- **Instructions to follow**
Using the article on the Merkle–Damgård construction and length extension attacks, explain in one or two sentences why the padded message will often include the length of the original message.

*** Document passage

Cryptographic hash functions are indispensable building blocks in the field of cryptography, designed to fulfill essential security properties. Various families of cryptographic hash functions exist, each with its own construction mechanism and security guarantees. Among the potential vulnerabilities, the “Length Extension Attack” is particularly significant. Understanding this particular attack is not only crucial for mitigating certain security risks but also for making informed design choices in cryptographic systems.

Cryptographic hash functions

Cryptographic hash functions typically generate a fixed-size output, known as a digest, from variable-length input data. The output is ideally unique (within reason) to each set of unique inputs and computationally infeasible to reverse-engineer. One of the most prevalent constructions for cryptographic hash functions is the Merkle–Damgård construction. This construction is utilized by many hash functions such as MD5, SHA-1, and the SHA-2 family (except for the truncated versions). Functions employing this construction are inherently vulnerable to Length Extension Attacks. To understand this attack, it’s important to first understand how this construction works.

Merkle–Damgård Construction

Step 1: Padding

  1. Input message: $M$ with arbitrary-length $|M|$.
  2. Padding scheme: Use a padding scheme to extend $M$ so that its length is a multiple of a predetermined block size $n$. The padded message $M^{\prime}$ will often include the original message length $|M|$ to ensure unique hashes for each unique message. Typically, padding involves appending a ‘1’ bit, followed by ‘0’ bits, and the length of the original message in bits.
  3. Message blocks: Divide $M^{\prime}$ into $t$ blocks $M_1, M_2, … M_t$ each of $n$ bits.

$$M^{\prime} = M_1 \Vert M_2 \Vert … \Vert M_t$$

Step 2: Initialization

Define $H_0$ as the initialization vector (IV), a fixed-size (typically 128, 256, or 512 bits) constant value that is defined as part of the hash function’s specification.

Step 3: Iterate and compress

For each message block $M_i$, compute the hash $H_i$ using a compression function $f$. This function takes two fixed-size inputs: the current hash state $H_i$ and the message block $M_i$, and returns a fixed-size output $H_{i+1}$. The compression function $f$ can be expressed as:

  1. Concatenation: Concatenate $H_i$ and $M_i$ obtaining $X$.
  2. Transformation: Apply a sequence of operations $T$ to $X$ obtaining $Y$. The transformation $T$ is usually a complex sequence of bitwise operations and modular arithmetic.
  3. Reduction: Finally, apply a reduction operation $R$ to the transformed $Y$. $R$ is designed to compress $Y$ back to a fixed-length output $H_{i+1}$. This could involve taking a subset of bits, applying additional bitwise operations, or summing up sections of $Y$.

So, the compression function $f$ can be expressed as the composition of concatenation, transformation, and reduction operations: $$H_{i+1} = f(H_i, M_i) = R(T(H_i \Vert M_i))$$

Step 4: Finalization

After all $t$ message blocks have been processed, the final hash value $H_t$ is the hash of the entire original message $M$ $$H(M)=H_t$$

Merkle Damgard

The Length Extension Attack

Length extension attacks exploit a property of the Merkle-Damgård construction that allows an attacker to compute the hash of some input plus additional data without knowing the original input.

******
*** Dataset excerpt

["Ga", 0.6667, 0.1667, 0.1623], ["Ga", 0.8333, 0.5, 0.1623], ["Ga", 0.0, 0.8333, 0.1623], ["Ga", 1.0, 0.3333, 0.1623], ["N", 0.0, 0.5, 0.1756], ["N", 0.1667, 0.8333, 0.1756], ["N", 0.0, 0.0, 0.1756], ["N", 0.1667, 0.3333, 0.1756], ["N", 0.3333, 0.6667, 0.1756], ["N", 0.3333, 0.1667, 0.1756], ["N", 0.5, 0.5, 0.1756], ["N", 0.6667, 0.8333, 0.1756], ["N", 0.5, 0.0, 0.1756], ["N", 0.6667, 0.3333, 0.1756], ["N", 0.8333, 0.6667, 0.1756], ["N", 0.8333, 0.1667, 0.1756], ["Ga", 0.0, 0.5, 0.2163], ["Ga", 0.1667, 0.8333, 0.2163], ["Ga", 0.0, 0.0, 0.2163], ["Ga", 0.1667, 0.3333, 0.2163], ["Ga", 0.3333, 0.6667, 0.2163], ["Ga", 0.3333, 0.1667, 0.2163], ["Ga", 0.5, 0.5, 0.2163], ["Ga", 0.6667, 0.8333, 0.2163], ["Ga", 0.5, 0.0, 0.2163], ["Ga", 0.6667, 0.3333, 0.2163], ["Ga", 0.8333, 0.6667, 0.2163], ["Ga", 0.8333, 0.1667, 0.2163], ["N", 0.1667, 0.6667, 0.2297], ["N", 0.3333, 1.0, 0.2297], ["N", 0.1667, 0.1667, 0.2297], ["N", 0.3333, 0.5, 0.2297], ["N", 0.5, 0.8333, 0.2297], ["N", 0.5, 0.3333, 0.2297], ["N", 0.6667, 0.6667, 0.2297], ["N", 0.8333, 1.0, 0.2297], ["N", 0.6667, 0.1667, 0.2297], ["N", 0.8333, 0.5, 0.2297], ["N", 0.0, 0.8333, 0.2297], ["N", 1.0, 0.3333, 0.2297], ["H", 0.3333, 1.0, 0.2509], ["H", 0.1667, 0.1667, 0.2509], ["H", 0.3333, 0.5, 0.2509], ["H", 0.5, 0.8333, 0.2509], ["H", 0.6667, 0.6667, 0.2509], ["H", 0.6667, 0.1667, 0.2509], ["H", 0.8333, 0.5, 0.2509], ["H", 0.0, 0.8333, 0.2509], ["H", 1.0, 0.3333, 0.2509], ["O", 0.4832, 0.9854, 0.8695], ["N", 0.2019, 0.3871, 0.9574], ["O", 0.8671, 0.4212, 0.8119], ["Si", 0.6501, 0.6699, 0.9488], ["O", 0.5554, 0.2168, 0.6818], ["N", 0.1906, 0.037, 0.6644], ["O", 0.3494, 0.688, 0.9628], ["Si", 0.1748, 0.1842, 0.6592], ["N", 0.262, 0.8213, 0.8177], ["Si", 0.8514, 0.9879, 0.7808], ["O", 0.0244, 0.7089, 0.8448], ["Si", 0.9421, 0.888, 0.9401], ["La", 0.0086, 0.6366, 0.914], ["O", 0.1795, 0.9514, 0.8695], ["O", 0.7619, 0.7186, 0.6458], ["N", 0.7704, 0.9845, 0.6578], ["La", 0.4858, 0.0405, 0.824], ["N", 0.0922, 0.8999, 0.9265], ["O", 0.9851, 0.0177, 0.9614], ["Si", 0.504, 0.9282, 0.7634], ["N", 0.1896, 0.8225, 0.6258], ["Si", 0.1975, 0.7816, 0.7843], ["Si", 0.4885, 0.6978, 0.6357], ["O", 0.0114, 0.1308, 0.6721], ["O", 0.4867, 0.2443, 0.8118], ["O", 0.0843, 0.8349, 0.7774], ["Si", 0.8234, 0.4312, 0.7292], ["N", 0.7094, 0.502, 0.6127], ["Si", 0.3978, 0.2626, 0.7882], ["Si", 0.5647, 0.4752, 0.7358], ["N", 0.6803, 0.4343, 0.7201], ["O", 0.8396, 0.4826, 0.7614], ["O", 0.1948, 0.6808, 0.8741], ["N", 0.6429, 0.1504, 0.9132], ["O", 0.2819, 0.3344, 0.6696], ["O", 0.5528, 0.3334, 0.9014], ["Si", 0.6549, 0.9163, 0.684], ["Si", 0.8119, 0.3289, 0.8402], ["La", 0.0186, 0.199, 0.9137], ["Si", 0.9258, 0.1123, 0.6414], ["Si", 0.5062, 0.8298, 0.9501], ["O", 0.9121, 0.8403, 0.8632], ["O", 0.5322, 0.0871, 0.7522], ["N", 0.6295, 0.8015, 0.9638], ["O", 0.5635, 0.9385, 0.7938], ["La", 0.3545, 0.5185, 0.6993], ["N", 0.5658, 0.6304, 0.9186], ["Si", 0.4889, 0.9961, 0.9019], ["Si", 0.7615, 0.8589, 0.6368], ["O", 0.2252, 0.8433, 0.9658], ["Si", 0.2563, 0.5818, 0.8848], ["N", 0.4921, 0.5481, 0.6281], ["N", 0.481, 0.41, 0.7663], ["O", 0.9466, 0.3871, 0.861], ["N", 0.201, 0.1697, 0.9054], ["O", 0.9513, 0.5287, 0.7077], ["Si", 0.0847, 0.3979, 0.8461], ["Si", 0.9402, 0.0305, 0.7077], ["La", 0.4091, 0.3531, 0.9278], ["O", 0.2047, 0.5681, 0.9174], ["N", 0.8304, 0.7236, 0.9545], ["O", 0.9156, 0.9683, 0.6218], ["O", 0.8107, 0.1743, 0.96], ["Si", 0.1782, 0.6687, 0.6375], ["N", 0.7589, 0.9073, 0.7096], ["Si", 0.1666, 0.9597, 0.6989], ["N", 0.0112, 0.3711, 0.7644], ["Si", 0.9503, 0.4699, 0.7815], ["N", 0.3371, 0.0313, 0.7131], ["O", 0.0145, 0.038, 0.7751], ["O", 0.177, 0.418, 0.8746], ["Si", 0.5715, 0.3607, 0.6929], ["O", 0.5354, 0.9897, 0.9627], ["Si", 0.1766, 0.5206, 0.7577], ["O", 0.7677, 0.1685, 0.8319], ["O", 0.3182, 0.5663, 0.7789], ["Si", 0.5478, 0.7396, 0.8972], ["Si", 0.2047, 0.5359, 0.9507], ["Si", 0.2075, 0.0238, 0.8997], ["O", 0.0578, 0.5359, 0.6213], ["O", 0.6274, 0.2674, 0.9629], ["O", 0.111, 0.2096, 0.6277], ["O", 0.5652, 0.5183, 0.9659], ["O", 0.2808, 0.3125, 0.7959], ["O", 0.9709, 0.1771, 0.7217], ["Si", 0.8851, 0.1176, 0.8364], ["Si", 0.4648, 0.0518, 0.6896], ["O", 0.7572, 0.8371, 0.7661], ["Si", 0.9024, 0.2292, 0.7451], ["O", 0.2449, 0.411, 0.7422], ["O", 0.8275, 0.4336, 0.9091], ["O", 0.3044, 0.1179, 0.9627], ["O", 0.5432, 0.8412, 0.7417], ["Si", 0.6439, 0.5518, 0.6391], ["N", 0.3263, 0.867, 0.7609], ["N", 0.5018, 0.8514, 0.9156], ["O", 0.064, 0.5422, 0.9604], ["O", 0.4145, 0.6435, 0.8772], ["O", 0.3919, 0.9718, 0.6604], ["O", 0.1579, 0.546, 0.8305], 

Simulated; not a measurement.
{"formula": "C16H12CoN6S2", "space_group": "C2/c", "property": "relaxed structure and formation energy", "method": {"name": "r²SCAN+rVV10", "program": "dft", "known_error": "On molecular and organic crystals with hydrogen in our tests, none with a Hubbard U, it put 14 formation energies 0.1 eV per atom below their measured enthalpies, and made volumes 5% too small, on average. Its competing phases and elements may have used any of our builds. Put on one zero, their energies agreed within 0.13 meV per atom in nine of ten, but about one magnetic run in fifty ended in another state."}, "notes": ["DFT took every step of the relaxation. No distortion of lower symmetry was looked for, except any that an order of spins or orbitals brings, so the crystal may be unstable against one.", "The hull is built from a list of measured and predicted phases of these elements, in the same method. Most of those were relaxed by a learned potential and then loosely by DFT, which in a few left the potential's cell as it was.", "In our tests the cohesive energies of 22 transition metals missed by 0.4 eV per atom on average, and a compound carries its elements' errors in proportion.", "The formation energy leaves out zero-point energy, which matters with so much hydrogen, and in our tests those of compounds rich in N–H bonds lay 0.06 to 0.19 eV per atom below their measured enthalpies.", "An organic compound can lie far above the hull and still keep, since its bonds change only over high barriers.", "The groups are judged by their atoms' distances, and leave out bonds to metals.", "A label such as C1 counts that element's sites, in the structure's order.", "Our list of phases has no other structure of this formula, so none was compared.", "Without a U, the gap in r²SCAN+rVV10 of a compound with moments on an open d shell can be several times too narrow.", "r²SCAN+rVV10 can choose the wrong magnetic order, or give one to a crystal that really has none."], "caution": "Some of these results are doubtful; see the notes after them.", "values": {"formation_energy_eV_per_atom": 0.031, "energy_above_hull_meV_per_atom": 237, "cohesive_energy_eV_per_atom": 5.14, "band_gap_eV": 1.23, "gap_is_direct": true, "least_direct_gap_eV": 1.23, "density_g_per_cm3": 1.66, "volume_Å3_per_atom": 11.1, "magnetic_order": "ferromagnetic", "kind_of_order_is_decided_in_this_method": false, "net_moment_μB_per_formula_unit": 3.0, "covalent_groups_of_non_metals_per_formula_unit": {"CNS": 2, "C7H6N2": 2}, "dimensions_of_bonding": 1, "is_polar": false, "nearest_neighbours_Å": {"N–H": 1.02, "C–H": 1.08, "C–N": 1.16, "C–C": 1.38, "C–S": 1.62, "Co–N": 2.02}, "neighbours": {"Co": "6 N (2 at 2.02, 2 at 2.09 and 2 at 2.22 Å) [CoN₆ octahedron, angles 86 to 94°]", "C1": "1 N at 1.18 Å and 1 S at 1.62 Å (N–C–S 180°)", "C2": "1 N at 1.16 Å and 1 C at 1.41 Å (N–C–C 179°)", "C3": "2 C at 1.39 and 1.41 Å and 1 N at 1.41 Å", "C4": "3 C (1 at 1.40 and 2 at 1.41 Å)", "C5, C6, C7 and C8": "1 H at 1.08 Å and 2 C at 1.38 to 1.40 Å (C–C–C 120 to 121°)", "N1 and N2": "1 C at 1.16 to 1.18 Å and 1 Co at 2.02 to 2.09 Å (C–N–Co 171 to 174°)", "N3": "2 H at 1.02 Å (108° apart), 1 C at 1.41 Å and 1 Co at 2.22 Å (C–N–Co 121°)", "H1 and H2": "1 N at 1.02 Å, facing 1 S at 2.63 to 2.70 Å (N–H···S 131 to 165°)", "H3, H4, H5 and H6": "1 C at 1.08 Å", "S": "1 C at 1.62 Å"}, "lowest_mixture_of_other_formulas": [{"formula": "C", "share_of_atoms": 0.383}, {"formula": "C3H6N6", "space_group": "P2_1/c", "share_of_atoms": 0.248, "formation_energy_eV_per_atom": -0.23}, {"formula": "(NH4)2S", "space_group": "Fm-3m", "share_of_atoms": 0.198, "formation_energy_eV_per_atom": -0.377, "structure_is_from": "OQMD"}, {"formula": "NH3", "space_group": "P2_13", "share_of_atoms": 0.108, "formation_energy_eV_per_atom": -0.365, "structure_is_from": "the Materials Project"}, {"formula": "Co3S4", "space_group": "Fd-3m", "share_of_atoms": 0.063, "formation_energy_eV_per_atom": -0.559, "structure_is_from": "the Materials Project"}], "energy_above_that_mixture_meV_per_atom": 237}, "structure": {"cell": {"a": 21.742, "b": 7.47, "c": 11.004, "beta": 113.24}, "sites": [["Co", "4a", 0, 0, 0], ["C", "8f", 0.0662, 0.2974, 0.2216], ["C", "8f", 0.106, 0.0903, 0.8684], ["C", "8f", 0.1379, 0.1765, 0.6864], ["C", "8f", 0.1558, 0.1179, 0.8178], ["C", "8f", 0.188, 0.1931, 0.6387], ["C", "8f", 0.2232, 0.0871, 0.8998], ["C", "8f", 0.2276, 0.3877, 0.1484], ["C", "8f", 0.2456, 0.3368, 0.2795], ["N", "8f", 0.0468, 0.1869, 0.1391], ["N", "8f", 0.0656, 0.064, 0.9101], ["N", "8f", 0.071, 0.2163, 0.605], ["H", "8f", 0.0482, 0.2867, 0.655], ["H", "8f", 0.0684, 0.2902, 0.5249], ["H", "8f", 0.1743, 0.2381, 0.5376], ["H", "8f", 0.1755, 0.4086, 0.0849], ["H", "8f", 0.207, 0.319, 0.3176], ["H", "8f", 0.2359, 0.0459, 1.0012], ["S", "8f", 0.0934, 0.4491, 0.3362]], "relaxed_in": "r²SCAN+rVV10", "before_relaxation": {"source": "a measured one from the Crystallography Open Database", "space_group": "C2/c", "cell": {"a": 22.088, "b": 7.556, "c": 11.152, "beta": 113.56}, "sites": [["Co", "4a", 0, 0, 0], ["C", "8f", 0.0663, 0.2935, 0.2219], ["C", "8f", 0.1036, 0.0968, 0.865], ["C", "8f", 0.1367, 0.1763, 0.6852], ["C", "8f", 0.1539, 0.1204, 0.8147], ["C", "8f", 0.1862, 0.1895, 0.6389], ["C", "8f", 0.2198, 0.0875, 0.897], ["C", "8f", 0.2313, 0.3926, 0.1501], ["C", "8f", 0.2484, 0.3437, 0.279], ["N", "8f", 0.0471, 0.1837, 0.1425], ["N", "8f", 0.0647, 0.074, 0.9071], ["N", "8f", 0.07, 0.2151, 0.6019], ["H", "8f", 0.0522, 0.276, 0.642], ["H", "8f", 0.0672, 0.274, 0.528], ["H", "8f", 0.1753, 0.2215, 0.5503], ["H", "8f", 0.1864, 0.4125, 0.0942], ["H", "8f", 0.2149, 0.3326, 0.3119], ["H", "8f", 0.231, 0.0516, 0.9849], ["S", "8f", 0.0943, 0.4468, 0.3354]]}}, "measured": ["Measured at 113 K: a = 22.088 Å, b = 7.556 Å, c = 11.152 Å and β = 113.56° (Moitsheki et al., Acta Crystallographica E, 2005; COD 2207435). The relaxed volume is 3.8% smaller. In the measured cell, the relaxed fractional coordinates put every atom but H within 0.09 Å of its measured place, and every H within 0.24 Å. A measured place of H is often rough, above all where it was found with X-rays, which hardly see H and put it too near the atom that it is bonded to."], "notes_on_the_results": {"notes": ["Another state ties with parallel spins, which are shown by convention.", "The strongest bonds, judged by their lengths, form chains, and the shortest contact between those is H–H at 2.69 Å. Between atoms other than H it is C–C at 3.18 Å.", "Started from a learned potential's guess instead, DFT ends with 40 of the 74 atoms over 0.15 Å from the places that are given, by up to 0.25 Å for H, and with other spins. That is 51 meV lower for all 74 atoms together, though on another k-mesh.", "The formation energy is relative to ferromagnetic fcc Co (lower in r²SCAN+rVV10 than its usual form), graphite, N₂ molecules, H₂ molecules and orthorhombic S₈.", "The magnetic order is undecided, since the lowest states are too close to rank with confidence.", "The band gap is direct, at the zone-boundary point k = (1, 0, 0). Both edges of the gap belong to the minority spin. The conduction bands are as low at Γ, to within 0.01 eV. Here k is in the reciprocal axes of the conventional cell."]}, "run_times": {"relaxation_and_ground_state": ["The learned potential PET-OMat, first guess at the structure, which DFT may not use (74 atoms): 42 s on 4 vCPUs (AMD EPYC).", "r²SCAN+rVV10 single point, 30 runs: from 4 s (74 atoms, 9 k-points, light settings) to 72 s (148 atoms, 12 k-points, spin-polarised, light settings) on 16 vCPUs (AMD EPYC), summing to 12 min.", "r²SCAN+rVV10 relaxation, 11 runs (spin-polarised): from 16 s (74 atoms, 15 k-points, 2 steps) to 3.3 min (74 atoms, 36 k-points, 11 steps) on 16 vCPUs (AMD EPYC), summing to 13 min.", "r²SCAN+rVV10 single point with band energies, 2 runs (74 atoms, 64 k-points, spin-polarised): 89 s (bands at 25 k-points) and 2.0 min (bands at 39 k-points) on 16 vCPUs (AMD EPYC).", "Together these used 7.5 vCPU-hours."]}}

******

- **Response for this exercise**
The padded message will often include the original message length to ensure that each unique message has a unique hash.